◆ Instructions ◆
[1] Use the text on first-time homebuyers and mortgages to answer these, please, marking your answers the same way.
(a) What is Craig Martin's position at J.D. Power?
(b) What percentage of first-time homebuyers chose to meet with local lenders in person?
(c) What happens to customer satisfaction when loan representatives fail to call customers back as promised?
[2] Does each statement below agree with the text on first-time homebuyers and mortgages? For each one, write yes or no and quote the exact words of the text that decide it.
(a) Most first-time homebuyers say they fully understand the loan options available to them.
(b) According to the study, first-time homebuyers want the mortgage process to be transparent.
(c) Forty-four percent of first-time homebuyers say the closing agent explained all of the closing documents completely.

◆ Supplied text ◆
((

December 12, 2014 4:21 am

First-time homebuyers report challenges with understanding the mortgage process and the options that are available to them, according to the J.D. Power 2014 U.S. Primary Mortgage Origination Satisfaction Study(SM).

“From describing what will happen during the process in terms a customer can understand to explaining the benefits of different options, loan representatives set the tone of the experience,” says Craig Martin, director of mortgage practice at J.D. Power. “A potential challenge with first-time homebuyers is that they may be afraid to appear uninformed, so they won’t admit when they are confused or don’t understand something. For a lender to truly stand out, their staff must foster relationships that promote open and honest communication.”

The study reveals that first-time homebuyers want a transparent mortgage process; 43 percent of all first-time homebuyers indicate they do not completely understand the process. A lack of experience and uncertainty about the process may influence how they first inquire about a mortgage; 48 percent chose to meet with local lenders in person for advice tailored to their specific situations.

The study also found:
  • The majority (54 percent) of first-time homebuyers indicate they don’t fully understand the different loan options available to them. Just 41 percent reported thorough explanations of the types of loans, terms, special programs, fees and options to reduce their down payments.
  • Consistent communication is another important factor in a positive borrowing experience. Customer satisfaction falls significantly when loan representatives fail to call customers back as promised.
  • The closing experience is often confusing for first-time homebuyers. Forty-four percent indicate that the closing agent did not completely explain all of the closing documents.

))

◆ Supplied information ◆
((

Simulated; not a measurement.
{"formula": "GaAs", "space_group": "F-43m", "property": "point defect", "of": {"defect": "Ce on Ga's site"}, "method": {"name": "HSE06 supercell at one k-point, with the atoms relaxed from where r²SCAN left them after a search in PBEsol, and corrected for its size, with r²SCAN's changes of energy in a larger supercell of 128 atoms", "program": "VASP 6.6.1, with our DFT code for the band gap and the permittivities, and pydefect 0.10.1 for the correction", "known_error": "Levels of a 4f shell weren't checked against measurement, but in r²SCAN Eu's lay 1.1 and 2.9 eV nearer the valence band, in two crystals, than an empirical model of spectra puts them; those tests had no larger supercell and no relaxation in the hybrid."}, "notes": ["Only the nearest neighbours are listed, so longer bonds may be left out."], "structure": {"cell": {"a": 5.666}, "sites": [["Ga", "4a", 0, 0, 0], ["As", "4c", 0.25, 0.25, 0.25]], "relaxed_in": "r²SCAN", "starting_structure": "a measured one from the Crystallography Open Database"}, "values": {"host_band_gap_eV": 1.35, "stable_charges": [0], "further_charges_may_be_stable": true, "transition_levels": []}, "ground_state": {"method": "r²SCAN", "program": "our DFT code", "energy_above_hull_meV_per_atom": 0, "magnetic_order": "none"}, "notes_on_the_results": {"notes": ["Charges from +1 to −3 were calculated, in a supercell of 54 atoms whose images lie 12.0 Å apart. There, at one mean-value k-point, away from Γ, VASP relaxed 19 defect structures with PBEsol, and then, with r²SCAN, the best at each charge that the defect held. A relaxation stops, often at its first step in the second functional, once it is predicted to gain under 4 meV more in the first or 8 meV in the second, and that gain is counted. One that runs out of steps may have up to 50 meV left. The size correction (after Kumagai and Oba) uses a static permittivity of 13.6.", "VASP then relaxed the perfect cell and five of the defect's structures in HSE06, on the same lattice. The perfect cell's atoms hardly moved. The valence-band top is the perfect cell's highest level, moved by r²SCAN's step from its k-point to the true top, and the gap of 1.4 eV is HSE06's by our DFT code.", "With r²SCAN, VASP also relaxed the states that are stable or nearly so in a larger supercell, of 128 atoms whose images lie 16.0 Å apart, and corrected them likewise. That changed their energies by +0.10 eV at +1 and +0.01 eV at 0. HSE06 wasn't run in that cell, and its energies at those charges are given the same changes.", "The defect is neutral at every Fermi level, with no level found in the gap. No positive state was found to be stable in the gap (though the crossing (+1/0) lies only 0.32 eV inside the valence band). No negative state was found to be stable in the gap.", "Counting from the valence-band top, the study from r²SCAN's energies, in the same gap, has (+1/0) at 0.26 eV.", "At a charge of 0, with one unpaired electron and 98% of the atoms' spin on one Ce, it has 4 As at 2.72 to 3.19 Å and 3 Ga at 3.27 to 3.31 Å, where Ga had 4 As at 2.45 Å, and lies 1.2 Å off the site.", "At a charge of −3 the run of a structure that isn't among the stable ones in r²SCAN didn't finish soundly, and is left out.", "The defect's own relaxation in HSE06 gained 0.06 eV at +1, 0.01 eV at 0, 0.01 eV at −1 and 0.06 eV at −2.", "Where Ce has a partly filled d or f shell, its levels are less sure, since its starting structures and spins are r²SCAN's, and a hybrid too can misplace such a shell. Spin–orbit coupling is left out, though it is strong in the f shell of Ce.", "The remaining notes are on the crystal's structure and ground state.", "At its size, the gap in r²SCAN is typically 20 to 40% too narrow, by our tests, and can be under half the real one."]}, "run_times": {"this_property": ["Our DFT code, r²SCAN single point (2 atoms, 6×6×6 k-mesh): 3 s on 4 vCPUs (AMD EPYC).", "Our DFT code, HSE06 single point with band energies (2 atoms, 7×7×7 k-mesh, bands at 1 k-point): 8 s on 16 vCPUs (AMD EPYC).", "Our DFT code, r²SCAN single point with band energies (2 atoms, 7×7×7 k-mesh, bands at 4 k-points): 4 s on 4 vCPUs (AMD EPYC).", "Our DFT code, r²SCAN DFPT Γ-point phonons, permittivity and Born charges with their ground state (2 atoms, 8×8×8 k-mesh, 8×8×8 k-mesh for the density and further k-points of its own for the field's response): 16 s on 4 vCPUs (Intel Xeon).", "pydefect, finite-size charge corrections, 25 runs: 1 to 3 s each on 4 vCPUs, summing to 51 s.", "Its runs, timed or not, include those on the perfect crystal, and the semilocal search for the defect's structures."]}}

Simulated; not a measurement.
{"formula": "Ac3Al5SnO14", "space_group": "P321", "property": "orbital make-up of the electronic states", "method": {"name": "r²SCAN, with Löwdin's projections of the states", "program": "our DFT code", "known_error": "In our tests on 61 crystals, our DFT code and VASP agreed within 0.05 eV on a centre and 1 point on a share nine times in ten, but another choice of orbitals often changes a share by 10 to 60% of itself, and typically moves a centre by 0.1 eV, or by 0.3 for an early metal's d and 0.7 for a metal's p."}, "notes": ["Our DFT code projects the states on free atoms' orbitals, made orthogonal by Löwdin's method, and our own script averages over energy, so counts and shares are approximate.", "A shell's centre is the mean energy of the middle 80% of its filled states, over all its element's atoms, and its marks are the means around their 10% and 90% points. Its count includes its share of the bonds, so a formally empty shell has one too.", "What a shell has below the lowest energy that is counted, as in the 2s bands of N, O and F, is left out, so its count can be short.", "Energies are from the valence-band top, and states are counted down to −12 eV, or −17 for Sn 5s. A shell may have gaps between its marks, so its centre is a mean and needn't be a level. Weight in a distant band can pull a mark far out, and the centre too.", "The shares of the highest filled and the lowest empty state are means over any states that are degenerate with them. Those within 0.3 eV can differ, since a flatter band nearby can outweigh that state.", "The d shell of Ac is wide enough to take in part of the neighbours' states, so its weight in the filled states can be too high.", "The f shell of Ac is empty in the free atom, so its count is mixed in from other states, and its weight in the filled states depends much on the projection.", "These states are calculated without spin–orbit coupling, which would split Sn 5p.", "The remaining notes are on the crystal's structure and ground state.", "The gap in r²SCAN is typically 20 to 30% too narrow, by our tests."], "caution": "Some of these results are doubtful; see the notes after them.", "values": {"filled_shells": {"Al 3p": {"electrons_per_atom": 0.7, "centre_eV": -2.93, "lower_mark_eV": -4.4, "upper_mark_eV": -1.5}, "Ac 6d": {"electrons_per_atom": 1.0, "centre_eV": -2.25, "lower_mark_eV": -4.3, "upper_mark_eV": -0.7}, "Ac 5f": {"electrons_per_atom": 0.4, "centre_eV": -1.89, "lower_mark_eV": -4.6, "upper_mark_eV": -0.4}, "Sn 5s": {"electrons_per_atom": 0.6, "centre_eV": -5.91, "lower_mark_eV": -6.2, "upper_mark_eV": -4.2}, "Sn 5p": {"electrons_per_atom": 0.9, "centre_eV": -3.29, "lower_mark_eV": -4.3, "upper_mark_eV": -1.7}, "O 2p": {"electrons_per_atom": 5.1, "centre_eV": -1.85, "lower_mark_eV": -4.2, "upper_mark_eV": -0.4}}, "shares_within_0.3_eV_of_the_valence_band_top_percent": {"O 2p": 94, "Ac 5f": 1, "Ac 6d": 1, "Al 3p": 1, "the rest": 3}, "shares_within_0.3_eV_of_the_conduction_band_bottom_percent": {"Ac 6d": 15, "Sn 5s": 11, "O 2p": 9, "Ac 5f": 1, "Al 3p": 1, "the rest": 63}, "shares_of_the_highest_filled_state_percent": {"O 2p": 96, "Ac 5f": 1, "Ac 6d": 1, "Al 3p": 1, "the rest": 2}, "shares_of_the_lowest_empty_state_percent": {"Ac 6d": 13, "Sn 5s": 10, "O 2p": 6, "Ac 5f": 1, "the rest": 69}}, "structure": {"cell": {"a": 8.341, "c": 5.1}, "sites": [["Al", "2d", "1/3", "2/3", 0.0263], ["Al", "3e", 0.2518, 0, 0], ["Ac", "3f", 0.5725, 0, 0.5], ["Sn", "1b", 0, 0, 0.5], ["O", "2d", "1/3", "2/3", 0.6861], ["O", "6g", 0.0995, 0.8717, 0.7421], ["O", "6g", 0.1577, 0.4606, 0.1665]], "relaxed_in": "r²SCAN", "starting_structure": "a guess, made by putting other elements into another crystal's structure, and relaxing or resizing it with learned potentials"}, "ground_state": {"method": "r²SCAN", "program": "our DFT code", "energy_above_hull_meV_per_atom": 0, "magnetic_order": "none"}, "notes_on_the_results": {"notes": ["The rest of the states lies in shells that aren't named, such as most elements' outer s, or in no orbital, as between the atoms. At the conduction-band bottom it is so large that the named shells are a poor description. Most metals' empty p shells aren't projected on, so their neighbours' counts and shares take in part of that weight."]}, "run_times": {"this_property": ["Our DFT code, r²SCAN single point with density of states (23 atoms, 80 k-points, 704-point k-mesh for the density of states): 97 s on 16 vCPUs (Intel Xeon)."]}}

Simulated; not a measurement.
{"formula": "KLiPbCl4", "space_group": "P2_1/m", "property": "refractive index and optical absorption", "method": {"name": "r²SCAN+rVV10 by independent particles, moved to HSE06's gap, without excitons, local fields, phonons or spin–orbit coupling", "program": "dft", "known_error": "In our tests on 54 crystals with direct gaps over 1.2 eV, it missed the refractive index measured below the gap by 3% on average, while Abbe numbers were about a quarter too high, and absorption near the edge was often only half the measured."}, "notes": ["If p, d or f levels of Pb form a band edge, spin–orbit coupling mixes them, which can brighten a weak or forbidden transition, though not one that parity forbids, and can shrink the spread between polarisations.", "The onsets share the error of HSE06's gap. In our tests on ten halides of Tl or Pb, HSE06 without spin–orbit coupling missed the measured gap by 0.3 eV on average, either way.", "If this is a halide perovskite, its gap with the coupling is far too narrow: in our tests by 0.5 eV with germanium, and in static cubic cells by 1.1 to 2.1 with tin and 1.5 with lead.", "Coordinates of k are in the reciprocal axes of the conventional cell.", "The remaining notes are on the crystal's structure and ground state.", "Without spin–orbit coupling, the gap in r²SCAN+rVV10 of a halide of Tl or Pb is typically about 10% too narrow.", "With spin–orbit coupling a gap in r²SCAN+rVV10 is usually too narrow, so it needn't be nearer the real one than the gap without."], "caution": "Some of these results are doubtful; see the notes after them.", "values": {"refractive_index_at_long_wavelengths": 1.84, "electronic_permittivity": 3.39, "refractive_index_at_589_nm": 1.89, "refractive_index_at_589_nm_by_polarisation": {"along b": 1.85, "at 29° from a": 1.89, "at 11° from c": 1.92}, "birefringence_at_long_wavelengths": 0.068, "birefringence_at_589_nm": 0.072, "abbe_number": 27, "onset_of_direct_absorption_at_1_per_μm_eV": 5.02, "onset_above_band_gap_eV": 0.12, "onset_of_direct_absorption_at_10_per_μm_eV": 5.15, "direct_absorption_at_589_nm_per_μm": 0, "efficiency_of_an_ideal_solar_cell_0.5_μm_thick_by_direct_absorption_percent": 0.0}, "structure": {"cell": {"a": 6.677, "b": 6.757, "c": 8.473, "beta": 108.54}, "sites": [["K", "2e", 0.2399, 0.25, 0.435], ["Li", "2e", 0.7253, 0.25, 0.807], ["Pb", "2e", 0.272, 0.25, 0.9415], ["Cl", "2e", 0.93, 0.25, 0.6377], ["Cl", "2e", 0.9281, 0.25, 0.0822], ["Cl", "4f", 0.5139, 0.4957, 0.2368]], "relaxed_in": "r²SCAN+rVV10", "starting_structure": "a calculated one from the Alexandria database"}, "ground_state": {"method": "r²SCAN+rVV10", "program": "dft", "energy_above_hull_meV_per_atom": 44, "magnetic_order": "none"}, "notes_on_the_results": {"notes": ["Every transition is moved up by 0.61 eV, which makes the least direct gap 5.01 eV, as in HSE06. The band gap in HSE06 is 4.90 eV, and without phonons nothing is absorbed between the two.", "The transition across r²SCAN+rVV10's least direct gap, at a point near k = (0.5, 0.32, 0), is weak: its Kane energy 2|p|²/m is 0.20 eV, as a mean over polarisations. The first transition at that point whose mean Kane energy is 1 eV or more lies 0.75 eV higher.", "Some polarisation reaches 1 per μm at 5.01 eV, and at 5.42 eV all of them do, a spread of 0.41 eV. The first polarisation lies along b and the last at 42° from c, 90° apart.", "Up to 12 eV, the mean ε₂, smoothed by 0.1 eV, has peaks of 7.1 at 6.2 eV and 5.6 at 7.0 eV.", "Spin–orbit coupling, which is left out, narrows the least direct gap by 0.62 eV, and may move the onsets by as much."]}, "run_times": {"this_property": ["HSE06 single point with band energies (14 atoms, 20 k-points, bands at 11 k-points): 33 s on 16 vCPUs (Intel Xeon).", "r²SCAN+rVV10 single point with independent-particle optics (14 atoms, 48 k-points, 24-point k-mesh for the optics, 120 bands, k·p interpolation between the k-points): 91 s on 4 vCPUs (Intel Xeon).", "r²SCAN+rVV10 single point with independent-particle optics (14 atoms, 48 k-points, 1 k-point for the optics, 33 empty bands): 46 s on 4 vCPUs (Intel Xeon).", "Together these used 18 vCPU-minutes."]}}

))

◆ Responses by item number ◆
[1]
(a) Director of mortgage practice.
(b) 48 percent.
(c) It falls significantly.

[2]
(a) No: "The majority (54 percent) of first-time homebuyers indicate they don’t fully understand the different loan options available to them."
(b) Yes: "first-time homebuyers want a transparent mortgage process"
(c) No: "Forty-four percent indicate that the closing agent did not completely explain all of the closing documents."